Beijing-- For scientists at this ice-encircled outpost, global warming is not a matter of debate. It is a simple fact and crucial research questions centre on what its consequences will be.

Antarctica is a prime place for this research because it serves as an early warning system for climate change and is a major influence on global weather.

As about 90 per cent of the world's ice volume and 70 per cent of its fresh water is on the southernmost continent, any substantial warming could cause a rise in sea levels around the globe.

"It's a bellwether for the planet," Tom Wagner of the US National Science Foundation said in an e-mail interview. "Its ice sheets are the main player in sea level rise; there is already evidence that they are shrinking."

It was easy to imagine melting ice sheets this week around McMurdo Station, the biggest US science centre in Antarctica, with temperatures in the relatively balmy range of -2 C and the 24-hour-a-day spring sunshine causing pools of melted water atop a 3-metre layer of ice around the base.

Much of the sea ice is cracked and the nearby Barne Glacier has had several major collapses onto the sea ice in recent days. Still, heavy tracked vehicles can navigate the ice on designated pathways.

While these are not specifically signs of global warming, Antarctica and the Arctic are key places to look for such signals because even a slight rise in temperature can precipitate melting ice, which would have dramatic effects on living things and land, as well as global climate implications, Wagner said.

Reading ancient rocks

For Ross Powell, an environmental geologist, one way to figure out what the future of climate change might be is to look some 10 million years back in to Antarctica's past.

"We want to go back through time and see the changes that the Antarctic has been through," said Powell, who is based at Northern Illinois University but is working on an international geology project here.

"And one of the key things is finding the warm periods, because we are going into a warming phase now."

Powell is one of the chief scientists on the ANDRILL project shorthand for Antarctic Geologic Drilling Programme where a massive drill burrows down about 260 feet (78 metres) of sea ice, 2,700 feet (810 metres) of ocean water and then into the sediments beneath to see what clues earlier warm periods left behind.

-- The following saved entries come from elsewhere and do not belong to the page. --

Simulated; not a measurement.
{"material": "amorphous Ti₃₇La₃₆Hf₂₇ oxide", "nominal_atomic_percent": {"Hf": 9.57, "La": 12.77, "O": 64.54, "Ti": 13.12}, "how_its_cells_were_made": "The learned potential PET-MAD-S 1.6 cooled 6 melts of about 99 atoms (starting temperature 4100 to 4500 K) at 90 to 99 K/ps, with its pressure corrected to DFT's, to 45% of their starting temperature, and then to 300 K in a few ps. VASP, in r²SCAN+rVV10 without spin, then relaxed each glass's atoms and volume at 0 K. Springs kept the hot anions from pairing. So fast a quench leaves more disorder than a real glass has, and the composition may really crystallise or unmix.", "cell": "Number 3 of 6. One cell's values scatter about the glass's.", "atoms_in_the_cell": {"Hf": 10, "La": 12, "O": 64, "Ti": 13}, "structure": {"method": "A learned potential's quench, last relaxed in r²SCAN+rVV10 by our DFT code.", "cubic_cell_side_angstrom": 11.052, "positions_angstrom": {"Hf": [[2.97, 10.14, 1.06], [8.17, 10.79, 2.15], [3.75, 4.13, 6.66], [3.19, 0.74, 4.56], [5.73, 8.25, 1.0], [6.46, 5.23, 7.32], [0.04, 10.22, 3.36], [3.48, 7.28, 9.14], [0.85, 9.09, 9.95], [8.84, 10.08, 10.06]], "La": [[8.48, 8.16, 5.11], [0.83, 9.7, 6.58], [2.84, 6.18, 1.2], [9.25, 6.82, 8.54], [8.96, 3.15, 3.19], [5.3, 2.26, 2.17], [0.86, 4.15, 8.85], [0.62, 6.06, 5.14], [4.44, 3.9, 9.98], [8.35, 3.3, 10.27], [9.41, 7.37, 1.45], [6.42, 1.47, 6.54]], "O": [[10.18, 7.75, 6.54], [1.43, 10.73, 10.89], [1.75, 8.27, 8.34], [4.82, 8.48, 8.14], [6.53, 9.67, 2.92], [3.6, 2.17, 6.11], [1.25, 0.2, 4.51], [7.17, 7.16, 6.98], [7.84, 8.83, 8.86], [2.05, 5.02, 6.53], [6.19, 10.88, 8.38], [10.49, 5.22, 7.24], [8.83, 0.74, 7.01], [7.57, 6.54, 3.6], [0.94, 8.48, 4.5], [5.2, 5.05, 5.49], [0.6, 4.0, 2.8], [3.44, 0.53, 9.12], [8.81, 4.95, 1.56], [10.11, 8.3, 10.43], [9.69, 2.99, 8.11], [0.4, 6.28, 1.43], [4.8, 9.93, 0.02], [6.38, 4.15, 0.35], [5.54, 3.36, 7.79], [1.34, 3.83, 0.33], [10.17, 2.52, 5.33], [3.6, 9.59, 4.5], [3.62, 3.78, 1.33], [2.9, 3.11, 8.34], [6.69, 9.74, 5.95], [7.48, 1.51, 1.77], [5.24, 0.52, 4.65], [9.98, 2.7, 0.95], [9.78, 0.71, 3.18], [0.24, 1.87, 9.82], [5.41, 1.72, 10.65], [3.88, 8.49, 2.02], [9.89, 10.79, 0.76], [7.67, 3.91, 6.29], [2.61, 6.6, 3.63], [9.36, 9.09, 2.95], [2.44, 8.26, 10.83], [1.48, 9.31, 2.21], [10.18, 5.04, 10.28], [8.73, 0.97, 9.67], [7.77, 1.32, 4.6], [2.96, 10.91, 6.55], [7.53, 9.64, 0.53], [3.07, 2.56, 3.6], [0.81, 1.14, 7.39], [2.58, 5.62, 9.85], [3.7, 0.33, 2.38], [4.52, 5.67, 8.08], [5.31, 6.35, 2.23], [7.63, 5.15, 8.89], [9.99, 10.15, 5.2], [9.66, 5.01, 4.76], [6.58, 4.14, 3.07], [5.48, 7.78, 4.66], [7.28, 6.98, 0.74], [1.24, 1.37, 1.77], [4.76, 7.11, 10.72], [10.57, 10.26, 8.78]], "Ti": [[9.47, 3.98, 6.31], [9.37, 0.87, 5.25], [2.65, 1.27, 7.62], [6.94, 5.28, 1.62], [10.9, 4.58, 0.94], [0.01, 1.22, 0.43], [6.43, 8.96, 7.66], [2.58, 8.37, 3.55], [10.15, 1.23, 8.34], [2.0, 3.02, 2.19], [5.85, 6.15, 4.02], [5.07, 0.21, 9.79], [5.5, 9.69, 4.45]]}}, "density": {"method": "The volume that VASP's r²SCAN+rVV10 gave after the learned potential's quench.", "known_error": "It was 4% from the measured density (root mean square) in 45 oxide glasses and dense films.", "g_per_cm3": 6.27}, "thermal_conductivity": {"method": "Calculated by the harmonic theory of Allen and Feldman, in r²SCAN+rVV10 without spin, by our plane-wave PAW DFT code. That relaxed the cell's atoms again at its volume, to 0.003 eV/Å, and found its force constants by perturbation theory, at 500 eV and Γ. They were interpolated to 4×4×4 wavevectors, with the long-ranged forces of the Born charges. A mode's diffusivity sums its couplings to the others by the heat flux, and we gave that sum's delta function a Gaussian's standard deviation of 1.1 meV, which is four spacings of the lower half of the modes. The modes have Bose–Einstein statistics, and the structure is frozen at every temperature. Anharmonicity, the long free paths of sound waves, any electrons' heat and a film's interfaces are left out.", "known_error": "It usually reads low, and it failed its check on films. For about 55 bulk oxide glasses at room temperature, it gave a median 0.8 of the measured value, and 0.65 to 1.1 for eight in ten. About a quarter of those were measured as diffusivities, which we multiplied by our own heat capacities. For 19 oxide and nitride films the median was 0.8 too, but that range was 0.5 to 1.6, and it predicted the changes between one laboratory's films no better than assuming none. In–Zn and In–Ga–Zn oxides read 0.45 to 0.75, and no oxide of Hf or Zr could be checked. Other temperatures are nearly unchecked, and the cold values can be much lower still, as Si₃N₄'s was at 100 K.", "at_300_k_w_per_m_k": 0.797, "along_x_y_and_z_at_300_k_w_per_m_k": [0.83, 0.787, 0.773], "by_temperature_w_per_m_k": {"100 K": 0.394, "150 K": 0.546, "200 K": 0.658, "250 K": 0.739, "300 K": 0.797, "400 K": 0.869, "500 K": 0.908, "600 K": 0.932}}, "dielectric_response": {"method": "Perturbation theory in r²SCAN+rVV10 by our DFT code, on a shifted 2×2×2 mesh, with the ions' part from the harmonic modes at Γ. One soft mode can dominate that part in a cell.", "known_error": "These weren't themselves checked against measurements. In 356 oxide cells both constants were a median 2% above those of a method in VASP, whose static constant erred by about 25% against measured oxides. That one was 1.6 to 1.8 times too high for five of nine films with much La or Zr, and only 0.4 to 0.6 of the four highest measured constants, those of Nb₂O₅, SrTa₂O₆, LaLuO₃ and a bismuth borate.", "electronic_dielectric_constant": 4.46, "static_dielectric_constant": 21.3, "mean_born_charges_e": {"Hf": 5.04, "La": 4.27, "O": -2.52, "Ti": 4.58}}, "run_times": ["r²SCAN+rVV10 relaxation, perturbation theory with a field and Allen–Feldman sums in our DFT code (99 atoms): 695 s on 16 vCPUs (AMD EPYC)."]}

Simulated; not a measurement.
{"formula": "Sr2Bi2O2Se3", "space_group": "C2/m", "property": "vacancy", "of": {"defect": "Se vacancy", "site": ["Se", "4i", 0.3714, 0, 0.2858], "charge": 0}, "method": {"name": "r²SCAN supercell, relaxed in a fixed cell", "program": "dft", "known_error": "In 25 pure metals the vacancy's energy was 0.3 eV from the measured one on average and up to 1.1 eV off, and five vacancies other than O's in compounds with a gap were 0.2 to 1.1 eV too low; no alloy or metallic compound was checked, and of magnetic compounds only two oxides, whose O vacancies were 0.3 and 0.9 eV too high."}, "notes": ["It is in a supercell of 72 atoms that repeats every 12.6 Å.", "In the compound the chemical potential of Se is at most its element's, and wherever it is lower, the vacancy costs less by as much.", "Only the neutral defect was calculated, though in a crystal with a gap a charged one may cost less.", "An element's sites are numbered in the order in which the structure lists them.", "The values leave out spin–orbit coupling.", "The remaining notes are on the crystal's structure and ground state.", "Without spin–orbit coupling, the gap in r²SCAN of a compound of Pb, Bi or Po can be far wider than the real one, as it is in PbTe and Bi₂Te₃.", "With spin–orbit coupling a gap in r²SCAN is usually too narrow, so it needn't be nearer the real one than the gap without."], "structure": {"cell": {"a": 13.566, "b": 4.101, "c": 9.581, "beta": 123.17}, "sites": [["Sr", "4i", 0.1069, 0, 0.3977], ["Bi", "4i", 0.3086, 0, 0.8624], ["O", "4i", 0.3126, 0, 0.6479], ["Se", "2a", 0, 0, 0], ["Se", "4i", 0.3714, 0, 0.2858]], "relaxed_in": "r²SCAN", "starting_structure": "a measured one from the Crystallography Open Database"}, "values": {"formation_energy_with_its_atom_put_in_its_element_eV": 2.34, "the_same_with_no_atom_moved_eV": 2.82, "element_as": "trigonal Se (space group P3_121)", "change_of_net_moment_muB": 0.0}, "ground_state": {"method": "r²SCAN", "program": "dft", "energy_above_hull_meV_per_atom": 0, "magnetic_order": "none"}, "notes_on_the_results": {"notes": ["Of the sites that DFT relaxed, the cheapest is Se2.", "Relaxing moves the nearest atoms: 2 Bi by 0.22 Å inwards; 2 Sr by 0.05 Å outwards. The only distance that shortens by 0.4 Å or more, to under 3.6 Å, is Bi–Bi, from 4.10 to 3.56 Å.", "The crystal's gap in r²SCAN is 1.48 eV, and the vacancy leaves no level deep in it, and no free electrons or holes. Its filled levels lie up to about 0.2 eV above the valence band, so any electrons that it frees lie there or lower.", "A learned potential (PET-OMat) gave DFT its first guesses, and found no other low minimum by pushing the atoms around this vacancy. From the undistorted crystal, DFT reached the same energy. Also relaxed: Se1 from a pushed guess, 0.13 eV higher (its largest move is Bi's 0.40 Å and its shortest new contact is Bi–Bi at 3.40 Å); Se1 from its first guess, 0.31 eV higher (its largest move is Bi's 0.19 Å and its highest filled level lies about 0.4 eV above the valence band).", "The remaining notes are on the crystal's structure and ground state.", "The crystal's relaxation began in space group P2_1/c with 18 atoms in the primitive cell, and ended within 0.03 Å of the higher symmetry of space group C2/m."]}, "run_times": {"this_property": ["The learned potential PET-OMat, relaxations of a supercell with a vacancy (71 atoms, 2 defect positions): 71 s on 16 vCPUs (AMD EPYC).", "r²SCAN relaxation in a fixed cell, 5 runs (4 k-points): from 28 s (71 atoms, 5 steps) to 46 s (71 atoms, 8 steps) on 16 vCPUs (AMD EPYC), summing to 3.1 min.", "r²SCAN single point, 12 runs (71 atoms): from 14 s (4 k-points) to 60 s (4 k-points, spin-polarised) on 16 vCPUs (AMD EPYC), summing to 7.0 min.", "r²SCAN single point, 2 runs (9 atoms): 12 s (32 k-points) and 20 s (96 k-points) on 4 vCPUs (AMD EPYC).", "Together these used 3.1 vCPU-hours.", "Its runs, timed or not, include those on the perfect crystal, but not any shared ones behind its element's energy."]}}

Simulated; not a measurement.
{"formula": "AlCrCl6", "space_group": "C2", "property": "refractive index and optical absorption", "method": {"name": "r²SCAN+U+rVV10 by independent particles, moved to HSE06's gap, without excitons, local fields, phonons or spin–orbit coupling", "program": "dft", "known_error": "We have no test on magnets, and in our tests on 54 other crystals with direct gaps over 1.2 eV, it missed the refractive index measured below the gap by 3% on average."}, "notes": ["In a magnet one shift for all transitions is crude, and those within an ion's own shell, which colour many such crystals, are missing. Local fields would lower the index and the absorption most for light polarised perpendicular to its layers. In our tests on four layered semiconductors, that index less the one within the layers was 0.2 to 0.6 too high, so a large birefringence may be half the real one, and a small one many times too small or of the wrong sign.", "The onsets share the error of HSE06's gap. In our tests on 44 magnetic insulators of 3d metals, HSE06 missed the measured gap, mostly an edge of absorption, by 0.7 eV on average, and was usually too wide.", "Coordinates of k are in the reciprocal axes of the conventional cell.", "The remaining notes are on the crystal's structure and ground state.", "In our tests on five chlorides and bromides, the gap in r²SCAN with a U was up to 1.5 eV too narrow.", "r²SCAN+U+rVV10 can choose the wrong magnetic order, or give one to a crystal that really has none."], "caution": "The crystal's structure or ground state is in some doubt; see the notes after the results.", "values": {"refractive_index_at_long_wavelengths": 1.88, "electronic_permittivity": 3.55, "refractive_index_at_589_nm": 1.93, "refractive_index_at_589_nm_by_polarisation": {"perpendicular to the ab plane": 1.88, "along a": 1.95, "along b": 1.95}, "birefringence_at_long_wavelengths": 0.062, "birefringence_at_589_nm": 0.073, "abbe_number": 26, "onset_of_direct_absorption_at_1_per_μm_eV": 4.11, "onset_above_band_gap_eV": 0.13, "onset_of_direct_absorption_at_10_per_μm_eV": 4.25, "direct_absorption_at_589_nm_per_μm": 0, "efficiency_of_an_ideal_solar_cell_0.5_μm_thick_by_direct_absorption_percent": 0.0}, "structure": {"cell": {"a": 5.953, "b": 10.305, "c": 6.102, "beta": 108.46}, "sites": [["Al", "2a", 0, 0, 0], ["Cr", "2a", 0, 0.3331, 0], ["Cl", "4c", 0.2183, 0.1646, 0.2312], ["Cl", "4c", 0.2456, 0.99, 0.7713], ["Cl", "4c", 0.251, 0.345, 0.771]], "relaxed_in": "r²SCAN+U+rVV10 (U = 1 eV on Cr)", "starting_structure": "a calculated one from the Open Quantum Materials Database"}, "ground_state": {"method": "r²SCAN+U+rVV10", "program": "dft", "energy_above_hull_meV_per_atom": 0, "magnetic_order": "ferromagnetic", "kind_of_order_is_decided_in_this_method": false}, "notes_on_the_results": {"notes": ["Every transition is moved up by 1.20 eV, which makes the least direct gap 4.09 eV, as in HSE06. The band gap in HSE06 is 3.98 eV, and without phonons nothing is absorbed between the two.", "The transition across r²SCAN+U+rVV10's least direct gap, at the zone-boundary point k = (0, 1, 0), is weak: its Kane energy 2|p|²/m is 0.04 eV, as a mean over polarisations. The first transition at that point whose mean Kane energy is 1 eV or more lies 1.35 eV higher.", "The polarisations' onsets lie close together: their spread, from where one reaches 1 per μm to where all do, is 0.02 eV.", "Up to 11 eV, the mean ε₂, smoothed by 0.1 eV, has 5 peaks, of which the lowest in energy and the most prominent are 1.3 at 4.3 eV, 1.9 at 4.9 eV, 3.3 at 6.6 eV and 1.8 at 7.9 eV.", "The remaining notes are on the crystal's structure and ground state.", "The magnetic order is undecided, since the lowest states are too close to rank with confidence.", "The gap depends on the order: in r²SCAN+U+rVV10 and on the same k-points, another state, with opposed spins and no net moment, has a gap that is 0.16 eV wider."]}, "run_times": {"this_property": ["HSE06 single point with band energies (8 atoms, 36 k-points, bands at 7 k-points, spin-polarised): 17 s on 16 vCPUs (AMD EPYC).", "r²SCAN+U+rVV10 single point with independent-particle optics (8 atoms, 240 k-points, 70 bands, k·p interpolation between the k-points, spin-polarised): 41 s on 16 vCPUs (AMD EPYC).", "r²SCAN+U+rVV10 single point with independent-particle optics (8 atoms, 240 k-points, 1 k-point for the optics, 21 empty bands, spin-polarised): 31 s on 16 vCPUs (AMD EPYC).", "Together these used 24 vCPU-minutes."]}}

"We need to read the rocks to understand when the ice was there and when it wasn't and what the conditions were in the marine environment associated with the movement of the ice forward and backwards," Powell said in an interview.

So far, ANDRILL researchers have found tantalizing clues about periods when the Antarctic ocean was swarming with marine algae called diatoms, which still exist as one of the most basic links on the planet's food chain.

The glimpse back in time could examine a period in Antarctica's history when levels of the greenhouse gas carbon dioxide were high, but perhaps not as high as scientists predict it will get in the coming decades due to human activity.

If the ice sheets around Antarctica shrink substantially, that would not by itself cause the world's seas to rise, just as an ice cube melting in a glass of water would not cause much of a rise in the level of liquid in the glass.

But the ice sheets perform an important function by slowing down the flow of glacial ice. If the ice sheets go away, many scientists believe that glaciers will flow more swiftly, adding their ice to the oceans, and that could cause sea level rise.